[clang-tools-extra] 158af0d - [clangd] Refactor code completion signal's utility properties.

Utkarsh Saxena via cfe-commits cfe-commits at lists.llvm.org
Wed Sep 23 07:15:39 PDT 2020


Author: Utkarsh Saxena
Date: 2020-09-23T16:12:18+02:00
New Revision: 158af0d3d165c0382a6a291e81ffecf0b18ffe77

URL: https://github.com/llvm/llvm-project/commit/158af0d3d165c0382a6a291e81ffecf0b18ffe77
DIFF: https://github.com/llvm/llvm-project/commit/158af0d3d165c0382a6a291e81ffecf0b18ffe77.diff

LOG: [clangd] Refactor code completion signal's utility properties.

Current implementation of heuristic-based scoring function also contains
computation of derived signals (e.g. whether name contains a word from
context, computing file distances, scope distances.)

- [ASSIGNED TASK]
In one or two sentences, explain what the clangd commit message says the current implementation of the heuristic-based scoring function also contains, and include the examples it gives.

- [GIVEN ENTRIES]

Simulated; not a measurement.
{"formula": "KNa2PuO5", "space_group": "Immm", "property": "magnetic ground state among collinear orders", "method": {"name": "r²SCAN+U (U = 1 eV on Pu)", "program": "dft", "known_error": "Our tests don't give its error for the magnetic order of a compound of Np or Pu, and it can choose the wrong order, or give one to a crystal that really has none."}, "notes": ["The moments are spins alone, and a site's is that within a sphere whose radius is about 0.4 of its atom's shortest bond.", "A label such as O2 counts that element's sites, in the structure's order.", "The values with spin–orbit coupling rest on a further run, with no atom moved and the spins started along c. All the others leave it out. A small change in an actinide's spin doesn't show that the coupling matters little.", "The moments on plutonium are the spins alone, without the orbital moment, which opposes the spin and is usually as large or larger. The real moments on plutonium, and their order, may be quite different, or they may vanish.", "With spin–orbit coupling a gap in r²SCAN+U is usually too narrow, so it needn't be nearer the real one than the gap without."], "caution": "Some of these results are doubtful; see the notes after them.", "values": {"magnetic_order": "antiferromagnetic", "kind_of_order_is_decided_in_this_method": true, "net_moment_μB_per_formula_unit": 0.0, "site_moments_μB": {"Pu": [1.11, -1.11], "O2": [0.07, -0.07]}, "with_spin_orbit": {"sizes_of_spin_moments_μB": {"Pu": 1.04}}, "without_it_on_the_same_k_points": {"sizes_of_spin_moments_μB": {"Pu": 1.11}}, "list_of_orders": [{"order": "the ground state's order (spins opposed in all of the Pu–Pu pairs at 4.31 Å, all at 5.91 Å and half at 6.52 Å)", "energy_meV_per_magnetic_atom": -9.1}, {"order": "spins opposed in all of the Pu–Pu pairs at 4.31 Å, none at 5.91 Å and half at 6.52 Å", "energy_meV_per_magnetic_atom": -8.9}, {"order": "spins opposed in none of the Pu–Pu pairs at 4.31 Å, all at 5.91 Å and half at 6.52 Å", "energy_meV_per_magnetic_atom": -0.2}, {"order": "spins opposed in none of the Pu–Pu pairs at 4.31 Å, none at 5.91 Å and all at 6.52 Å", "energy_meV_per_magnetic_atom": 0.0}, {"order": "parallel spins", "energy_meV_per_magnetic_atom": 0}]}, "structure": {"cell": {"a": 4.306, "b": 5.911, "c": 10.807}, "sites": [["K", "2a", 0, 0, 0], ["Na", "4j", 0.5, 0, 0.2775], ["Pu", "2c", 0.5, 0.5, 0], ["O", "2d", 0.5, 0, 0.5], ["O", "8l", 0, 0.2262, 0.3728]], "relaxed_in": "r²SCAN+U (U = 1 eV on Pu)", "starting_structure": "a calculated one from the Alexandria database"}, "ground_state": {"method": "r²SCAN+U", "program": "dft", "energy_above_hull_meV_per_atom": 35}, "notes_on_the_results": {"notes": ["By their coarse meshes of k-points, the list's energies can be several meV off.", "Spins are opposed in all of the Pu–Pu pairs at 4.31 Å and in all at 5.91 Å. The spins form alternating (110) layers, 3.5 Å apart. The pairs that O bridges at over 140° are Pu–O–Pu at 4.31 Å (180°), all opposed.", "This is the lowest state found from six collinear starts. The list's distances and energies, per Pu, are from rougher runs with fewer k-points, on the structure relaxed from parallel spins. With the full k-points, and relaxed only where that promised a gain, this state lies 9.1 meV per Pu below parallel spins. Relaxing this order promised next to no gain, so its structure is the one to which the parallel start relaxed. The list leaves out the state without moments, which lies at +924.", "The electrons with a U may settle in several states, and this is the lowest that a search found in this cell."]}}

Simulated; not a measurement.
{"formula": "NaLi3CoTeO6", "space_group": "C2", "property": "band gap and magnetic moments under pressure", "method": {"name": "r²SCAN+U (U = 2.3 eV on Co), from cells of slightly less and more volume with the shape and atoms relaxed, at 0 K", "program": "dft", "known_error": "In our tests of r²SCAN on nine mostly stiff crystals without moments, the gap's dE/d ln V was on average 1.0 eV from the measured one and its dE/dP 7 meV per GPa, though a soft crystal's error per GPa can be many times that, and those tests say nothing of a magnet's slopes."}, "notes": ["The slopes leave out spin–orbit coupling, which can change them.", "The remaining notes are on the crystal's structure and ground state.", "In our tests on oxides, the gap in r²SCAN with a U missed measured ones by 0.5 eV on average, and was about as often too wide as too narrow.", "r²SCAN+U can choose the wrong magnetic order, or give one to a crystal that really has none."], "caution": "The crystal's structure or ground state is in some doubt; see the notes after the results.", "values": {"gap_slope_with_pressure_meV_per_GPa": 18.0, "gap_slope_with_log_volume_eV": -1.68, "least_direct_gap_slope_with_log_volume_eV": -1.78, "log_moment_slope_with_log_volume": -0.02, "hydrostatic_bulk_modulus_GPa": 93.3}, "structure": {"cell": {"a": 5.242, "b": 9.128, "c": 5.305, "beta": 110.19}, "sites": [["Na", "2a", 0, 0, 0], ["Li", "2a", 0, 0.3334, 0], ["Li", "2a", 0, 0.6819, 0], ["Li", "2b", 0, 0.8481, 0.5], ["Co", "2b", 0, 0.5187, 0.5], ["Te", "2b", 0, 0.1854, 0.5], ["O", "4c", 0.2202, 0.3352, 0.7312], ["O", "4c", 0.2325, 0.188, 0.2844], ["O", "4c", 0.2382, 0.035, 0.7178]], "relaxed_in": "r²SCAN+U (U = 2.3 eV on Co)", "starting_structure": "a calculated one from the Open Quantum Materials Database"}, "ground_state": {"method": "r²SCAN+U", "program": "dft", "energy_above_hull_meV_per_atom": 7, "band_gap_eV": 2.76, "band_gap_with_spin_orbit_eV": 2.76, "magnetic_order": "antiferromagnetic", "kind_of_order_is_decided_in_this_method": false}, "notes_on_the_results": {"notes": ["With 2% less and more volume (steps of 0.02 in ln V), and the shape and atoms relaxed, in the same magnetic order, the pressure changes by +1.95 and −1.78 GPa, which is a bulk modulus of 93.3 GPa. Each 1% of volume changes a by 0.28%, b by 0.32% and c by 0.39%, and the angles too.", "The r²SCAN+U gap changes by +33 meV when squeezed and by −34 meV when stretched, so dE/d ln V is −1.68 eV and dE/dP is 18.0 meV per GPa.", "The least direct gap changes by +35 meV when squeezed and by −36 meV when stretched, so its dE/d ln V is −1.78 eV and its dE/dP is 19.1 meV per GPa.", "The integral of the spin density's size, which is 0.25 μB per atom, changes by +0.03% when squeezed and by −0.03% when stretched, so d ln m/d ln V is −0.02.", "The remaining notes are on the crystal's structure and ground state.", "The magnetic order is undecided, since the lowest states are too close to rank with confidence.", "The gap depends on the order: in r²SCAN+U and on the same k-points, another state, with a net moment of 3.0 μB per formula unit, has a gap that is 0.11 eV narrower."]}, "run_times": {"this_property": ["r²SCAN+U relaxation in a fixed cell, 7 runs (24 atoms, 144 k-points, spin-polarised): from 35 s (3 steps) to 89 s (5 steps) on 16 vCPUs (Intel Xeon), summing to 6.8 min.", "r²SCAN+U single point with band energies, 3 runs (24 atoms, 144 k-points, bands at 58 k-points, spin-polarised): 18 to 23 s each on 16 vCPUs (AMD EPYC), summing to 62 s.", "Together these used 2.1 vCPU-hours."]}}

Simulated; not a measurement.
{"formula": "Ra2NpS4", "space_group": "Pbam", "property": "band gap", "method": {"name": "HSE06, without phonons or spin–orbit coupling", "program": "dft", "known_error": "We have no test on such magnets, and in our tests on four magnetic dioxides of actinides HSE06 missed the measured gap by 0.3 eV on average."}, "notes": ["The least direct gap is taken within one spin.", "Spin–orbit coupling, which is left out, splits a partly filled f shell, and may change this gap markedly.", "Coordinates of k are in the reciprocal axes of the conventional cell.", "The remaining notes are on the crystal's structure and ground state.", "Nearly all the compounds of Ra from which the hull is built are copies of like elements' compounds, so a missing competing phase is likelier than usual.", "A partly filled 5f shell has several states in r²SCAN, and a calculation can end in one that is up to 0.1 eV per atom above the lowest, with another gap and another ranking of the magnetic orders.", "The ground state's moments on neptunium are the spins alone, without the orbital moments that spin–orbit coupling brings. The real moments on neptunium, and their order, may be quite different, or they may vanish.", "r²SCAN puts the filled 5f levels of neptunium too high and the empty ones too low, so the real gap may be much wider than r²SCAN's.", "r²SCAN+rVV10 can choose the wrong magnetic order, or give one to a crystal that really has none."], "caution": "Some of these results are doubtful; see the notes after them.", "values": {"band_gap_eV": 2.42, "gap_type": "indirect, but nearly direct", "valence_top_at": "zone-boundary point k = (0.5, 0.5, 0.5)", "conduction_bottom_at": "zone-boundary point k = (0, 0, 0.5)", "least_direct_gap_eV": 2.45, "least_direct_gap_at": "zone-boundary point k = (0.5, 0.5, 0.5)", "band_gap_with_spin_orbit_eV": null}, "structure": {"cell": {"a": 7.937, "b": 12.588, "c": 4.334}, "sites": [["Ra", "4g", 0.0745, 0.3216, 0], ["Np", "2b", 0, 0, 0.5], ["S", "4g", 0.2089, 0.0503, 0], ["S", "4h", 0.135, 0.8084, 0.5]], "relaxed_in": "r²SCAN+rVV10", "starting_structure": "a guess, made by putting other elements into a known structure and scaling its cell"}, "ground_state": {"method": "r²SCAN+rVV10", "program": "dft", "energy_above_hull_meV_per_atom": 48, "band_gap_eV": 1.01, "band_gap_with_spin_orbit_eV": 1.13, "magnetic_order": "ferromagnetic", "kind_of_order_is_decided_in_this_method": false}, "notes_on_the_results": {"notes": ["Both edges belong to the majority spin.", "HSE06's state is the lower of two that were found with the d or f orbitals filled differently, by 24 meV per atom.", "HSE06 with spin–orbit coupling isn't set up here for magnets. The change that the coupling makes in r²SCAN+rVV10 would leave a gap of 2.54 eV, but what it does to this partly filled shell there needn't hold in HSE06.", "The remaining notes are on the crystal's structure and ground state.", "The magnetic order is undecided, since the lowest states are too close to rank with confidence.", "The gap depends on the order: in r²SCAN+rVV10 and on the same k-points, another state, with opposed spins and no net moment, has a gap that is 0.10 eV wider."]}, "run_times": {"this_property": ["HSE06 single point with band energies, 2 runs (14 atoms, 20 k-points, bands at 7 k-points, spin-polarised): 14 to 22 min each on 32 vCPUs (Intel Xeon).", "PBEsol+U single point, 2 runs (14 atoms, 6 k-points, spin-polarised): 17 to 49 s each on 4 vCPUs (Intel Xeon).", "PBEsol+U search for the lowest filling of the orbitals (14 atoms, 6 k-points, spin-polarised, light settings): 3.8 min on 4 vCPUs (Intel Xeon).", "Together these used 20 vCPU-hours."]}}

- [RESULT OF THIS EXERCISE]
The current implementation of the heuristic-based scoring function also contains the computation of derived signals. The examples given are whether the name contains a word from context, computing file distances, and scope distances.